TEXT SEGMENT Start Marker

COMMENTARY on Roy Steiner's "The Bahá'í community as a learning organisation"

Commentator: Kambiz Maani

In the article entitled "The Bahá'í community as a learning organisation," Roy Steiner deals with the notion of "knowledge management systems" and its implications for the Bahá'í community. He proposes a framework based on McKinsey's professional development model where industry groups and key business functions are laid out in a matrix format. In this model each cell of the matrix is assigned to a "practice leadership group" who will take an ownership for collecting, co-ordinating, and assimilating existing knowledge in that area. Steiner proposes an insightful application of this model for the Bahá'í community where dispersed experiences and practices of Bahá'í communities could be collected and made available through electronic media for use by other Bahá'í communities, institutions and individuals.

While the article provides useful concepts and insights, it does not reach the depth of "The Learning Organisation;" a concept popularised by Peter Senge, a systems scientist and management educator, at the Massachusetts Institute of Technology, who in his best-seller The Fifth Discipline,(1) provides a model for a transformation process rooted in a holistic approach. The precepts of a learning organisation, while have a much narrower scope, having much in common with Bahá'í teachings.

TEXT SEGMENT End Marker

EXERCISE REQUIREMENTS: According to the commentary on the Bahá'í community as a learning organisation, who is assigned to each cell of the matrix in the McKinsey-based model? Please answer in a few words.

MATERIAL PROVIDED Start Marker

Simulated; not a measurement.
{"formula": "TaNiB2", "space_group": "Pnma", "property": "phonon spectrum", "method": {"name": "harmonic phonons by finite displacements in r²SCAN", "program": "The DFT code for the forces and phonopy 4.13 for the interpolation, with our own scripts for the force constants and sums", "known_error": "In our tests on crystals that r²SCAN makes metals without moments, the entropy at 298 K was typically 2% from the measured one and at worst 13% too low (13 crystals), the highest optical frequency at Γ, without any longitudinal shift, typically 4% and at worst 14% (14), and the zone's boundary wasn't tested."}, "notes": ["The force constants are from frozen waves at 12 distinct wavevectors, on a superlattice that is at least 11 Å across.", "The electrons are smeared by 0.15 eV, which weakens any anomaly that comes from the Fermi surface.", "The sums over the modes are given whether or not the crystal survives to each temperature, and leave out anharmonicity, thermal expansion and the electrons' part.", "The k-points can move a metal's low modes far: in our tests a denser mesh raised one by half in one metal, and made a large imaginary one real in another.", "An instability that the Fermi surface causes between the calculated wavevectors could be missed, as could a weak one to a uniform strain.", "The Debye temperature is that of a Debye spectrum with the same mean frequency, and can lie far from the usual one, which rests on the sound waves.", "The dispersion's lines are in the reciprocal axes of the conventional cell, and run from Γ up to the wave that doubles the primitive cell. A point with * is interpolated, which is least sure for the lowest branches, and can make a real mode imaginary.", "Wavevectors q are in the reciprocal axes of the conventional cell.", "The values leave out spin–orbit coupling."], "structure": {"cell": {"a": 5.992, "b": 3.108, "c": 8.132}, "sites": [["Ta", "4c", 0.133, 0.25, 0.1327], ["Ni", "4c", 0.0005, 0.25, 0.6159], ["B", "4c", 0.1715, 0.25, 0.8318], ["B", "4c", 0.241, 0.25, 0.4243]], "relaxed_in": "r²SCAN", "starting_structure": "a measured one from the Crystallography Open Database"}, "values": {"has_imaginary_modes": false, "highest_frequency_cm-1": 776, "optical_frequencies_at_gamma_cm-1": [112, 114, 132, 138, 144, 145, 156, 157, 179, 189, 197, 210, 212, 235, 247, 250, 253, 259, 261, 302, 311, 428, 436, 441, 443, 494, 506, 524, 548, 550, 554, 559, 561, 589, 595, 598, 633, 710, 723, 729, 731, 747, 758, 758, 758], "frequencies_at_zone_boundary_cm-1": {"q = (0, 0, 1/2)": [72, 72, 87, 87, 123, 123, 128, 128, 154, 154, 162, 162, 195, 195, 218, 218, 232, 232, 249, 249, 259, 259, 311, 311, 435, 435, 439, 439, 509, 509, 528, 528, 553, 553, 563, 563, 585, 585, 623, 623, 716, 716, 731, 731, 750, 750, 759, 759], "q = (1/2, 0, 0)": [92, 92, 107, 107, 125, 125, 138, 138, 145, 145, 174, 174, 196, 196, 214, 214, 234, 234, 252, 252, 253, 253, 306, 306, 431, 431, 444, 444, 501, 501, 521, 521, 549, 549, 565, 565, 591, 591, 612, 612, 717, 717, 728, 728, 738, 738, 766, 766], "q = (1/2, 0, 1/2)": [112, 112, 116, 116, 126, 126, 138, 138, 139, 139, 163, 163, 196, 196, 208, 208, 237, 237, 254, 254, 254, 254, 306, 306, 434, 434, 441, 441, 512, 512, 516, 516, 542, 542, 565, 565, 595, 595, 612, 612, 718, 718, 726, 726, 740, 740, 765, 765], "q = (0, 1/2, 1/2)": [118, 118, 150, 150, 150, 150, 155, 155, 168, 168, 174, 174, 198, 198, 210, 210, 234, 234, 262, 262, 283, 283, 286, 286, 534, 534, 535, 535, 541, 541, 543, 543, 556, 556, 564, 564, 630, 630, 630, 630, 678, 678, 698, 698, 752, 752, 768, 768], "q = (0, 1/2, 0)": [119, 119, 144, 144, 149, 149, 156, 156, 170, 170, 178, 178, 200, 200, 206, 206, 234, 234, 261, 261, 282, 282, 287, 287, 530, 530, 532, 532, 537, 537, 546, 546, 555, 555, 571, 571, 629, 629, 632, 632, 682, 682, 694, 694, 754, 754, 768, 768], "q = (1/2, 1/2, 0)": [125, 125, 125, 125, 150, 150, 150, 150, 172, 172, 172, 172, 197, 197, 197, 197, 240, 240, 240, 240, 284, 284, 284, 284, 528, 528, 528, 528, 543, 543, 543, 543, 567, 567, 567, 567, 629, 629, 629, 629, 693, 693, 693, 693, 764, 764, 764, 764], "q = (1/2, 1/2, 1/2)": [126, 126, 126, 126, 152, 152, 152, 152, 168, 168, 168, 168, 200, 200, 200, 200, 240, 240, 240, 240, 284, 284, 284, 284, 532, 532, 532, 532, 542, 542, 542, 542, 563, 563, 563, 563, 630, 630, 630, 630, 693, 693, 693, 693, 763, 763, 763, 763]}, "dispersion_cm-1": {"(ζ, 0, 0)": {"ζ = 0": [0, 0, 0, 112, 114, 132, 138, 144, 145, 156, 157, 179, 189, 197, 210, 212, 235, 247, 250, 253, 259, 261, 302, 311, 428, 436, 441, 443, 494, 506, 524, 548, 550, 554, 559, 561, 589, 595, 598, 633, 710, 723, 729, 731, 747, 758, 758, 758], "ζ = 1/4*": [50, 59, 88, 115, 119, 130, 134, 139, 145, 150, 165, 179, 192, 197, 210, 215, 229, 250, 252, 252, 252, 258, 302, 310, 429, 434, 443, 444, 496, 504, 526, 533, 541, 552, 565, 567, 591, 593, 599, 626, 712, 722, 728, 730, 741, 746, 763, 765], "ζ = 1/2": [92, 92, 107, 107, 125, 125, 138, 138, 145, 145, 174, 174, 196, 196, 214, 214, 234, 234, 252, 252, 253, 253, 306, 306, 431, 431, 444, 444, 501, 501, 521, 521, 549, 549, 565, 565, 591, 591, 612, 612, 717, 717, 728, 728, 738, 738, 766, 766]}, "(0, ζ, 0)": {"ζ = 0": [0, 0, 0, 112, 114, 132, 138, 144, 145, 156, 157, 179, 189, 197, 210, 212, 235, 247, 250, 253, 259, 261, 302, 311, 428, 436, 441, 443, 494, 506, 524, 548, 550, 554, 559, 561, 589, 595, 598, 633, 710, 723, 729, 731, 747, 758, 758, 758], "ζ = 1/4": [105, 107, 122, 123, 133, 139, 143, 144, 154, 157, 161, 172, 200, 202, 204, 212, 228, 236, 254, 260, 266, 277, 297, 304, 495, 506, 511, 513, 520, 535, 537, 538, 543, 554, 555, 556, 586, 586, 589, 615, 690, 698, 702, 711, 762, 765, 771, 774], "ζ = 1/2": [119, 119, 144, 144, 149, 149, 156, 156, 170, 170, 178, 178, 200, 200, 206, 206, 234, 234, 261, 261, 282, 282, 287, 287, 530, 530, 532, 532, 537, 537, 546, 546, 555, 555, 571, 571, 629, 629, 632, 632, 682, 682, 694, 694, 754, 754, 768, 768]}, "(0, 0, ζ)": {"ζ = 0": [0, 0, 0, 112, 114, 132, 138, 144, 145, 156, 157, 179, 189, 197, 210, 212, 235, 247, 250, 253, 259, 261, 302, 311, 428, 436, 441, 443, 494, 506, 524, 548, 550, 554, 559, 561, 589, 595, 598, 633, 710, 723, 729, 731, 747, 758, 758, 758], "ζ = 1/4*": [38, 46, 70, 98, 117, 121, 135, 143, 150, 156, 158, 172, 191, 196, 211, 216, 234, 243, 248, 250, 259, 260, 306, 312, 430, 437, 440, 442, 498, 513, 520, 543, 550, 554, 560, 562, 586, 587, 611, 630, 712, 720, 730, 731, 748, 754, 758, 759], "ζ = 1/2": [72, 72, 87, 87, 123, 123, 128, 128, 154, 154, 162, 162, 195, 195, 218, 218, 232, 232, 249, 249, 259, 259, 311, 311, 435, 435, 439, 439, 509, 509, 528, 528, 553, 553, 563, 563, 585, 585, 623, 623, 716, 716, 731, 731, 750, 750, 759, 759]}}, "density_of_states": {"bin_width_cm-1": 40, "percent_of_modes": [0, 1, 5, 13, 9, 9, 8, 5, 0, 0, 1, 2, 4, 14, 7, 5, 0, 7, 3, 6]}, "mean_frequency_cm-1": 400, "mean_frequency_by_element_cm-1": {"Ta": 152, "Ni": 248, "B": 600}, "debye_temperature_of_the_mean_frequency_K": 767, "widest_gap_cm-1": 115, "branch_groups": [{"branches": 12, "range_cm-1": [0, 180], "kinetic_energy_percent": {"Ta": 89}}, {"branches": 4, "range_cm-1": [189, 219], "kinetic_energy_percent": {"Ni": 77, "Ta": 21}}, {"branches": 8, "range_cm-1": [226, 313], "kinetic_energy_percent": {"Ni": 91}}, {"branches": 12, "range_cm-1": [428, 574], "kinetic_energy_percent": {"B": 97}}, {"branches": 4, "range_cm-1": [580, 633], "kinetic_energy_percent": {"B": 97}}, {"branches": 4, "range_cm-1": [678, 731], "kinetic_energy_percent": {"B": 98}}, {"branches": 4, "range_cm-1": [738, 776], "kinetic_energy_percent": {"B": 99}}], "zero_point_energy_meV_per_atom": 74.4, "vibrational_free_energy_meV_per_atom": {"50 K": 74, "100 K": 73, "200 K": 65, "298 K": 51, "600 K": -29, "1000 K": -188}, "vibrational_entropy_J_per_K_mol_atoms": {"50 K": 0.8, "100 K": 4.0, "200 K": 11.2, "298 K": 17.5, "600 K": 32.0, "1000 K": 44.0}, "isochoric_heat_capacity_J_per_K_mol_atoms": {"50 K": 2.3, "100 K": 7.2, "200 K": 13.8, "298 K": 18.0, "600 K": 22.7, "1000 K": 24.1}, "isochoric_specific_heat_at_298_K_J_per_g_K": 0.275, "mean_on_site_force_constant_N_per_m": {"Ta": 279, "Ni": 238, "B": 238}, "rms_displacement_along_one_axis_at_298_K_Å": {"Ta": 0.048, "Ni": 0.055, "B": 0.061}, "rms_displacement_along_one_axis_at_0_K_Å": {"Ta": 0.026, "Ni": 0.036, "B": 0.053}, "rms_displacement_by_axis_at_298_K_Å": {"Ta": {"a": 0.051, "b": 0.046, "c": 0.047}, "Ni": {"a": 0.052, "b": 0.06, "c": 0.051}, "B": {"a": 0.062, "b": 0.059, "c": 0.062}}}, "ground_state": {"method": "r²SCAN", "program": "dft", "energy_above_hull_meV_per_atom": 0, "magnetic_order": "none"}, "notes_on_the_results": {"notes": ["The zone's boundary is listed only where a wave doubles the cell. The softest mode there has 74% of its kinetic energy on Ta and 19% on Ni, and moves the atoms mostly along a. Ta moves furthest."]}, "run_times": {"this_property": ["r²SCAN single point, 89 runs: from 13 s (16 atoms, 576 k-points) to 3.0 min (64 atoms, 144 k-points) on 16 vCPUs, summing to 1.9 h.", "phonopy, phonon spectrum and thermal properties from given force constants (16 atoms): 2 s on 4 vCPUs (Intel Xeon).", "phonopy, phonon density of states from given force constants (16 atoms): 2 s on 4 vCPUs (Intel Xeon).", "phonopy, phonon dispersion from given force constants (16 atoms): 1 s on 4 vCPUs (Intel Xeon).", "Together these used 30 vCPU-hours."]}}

MATERIAL PROVIDED End Marker

TASK RESPONSE: A "practice leadership group"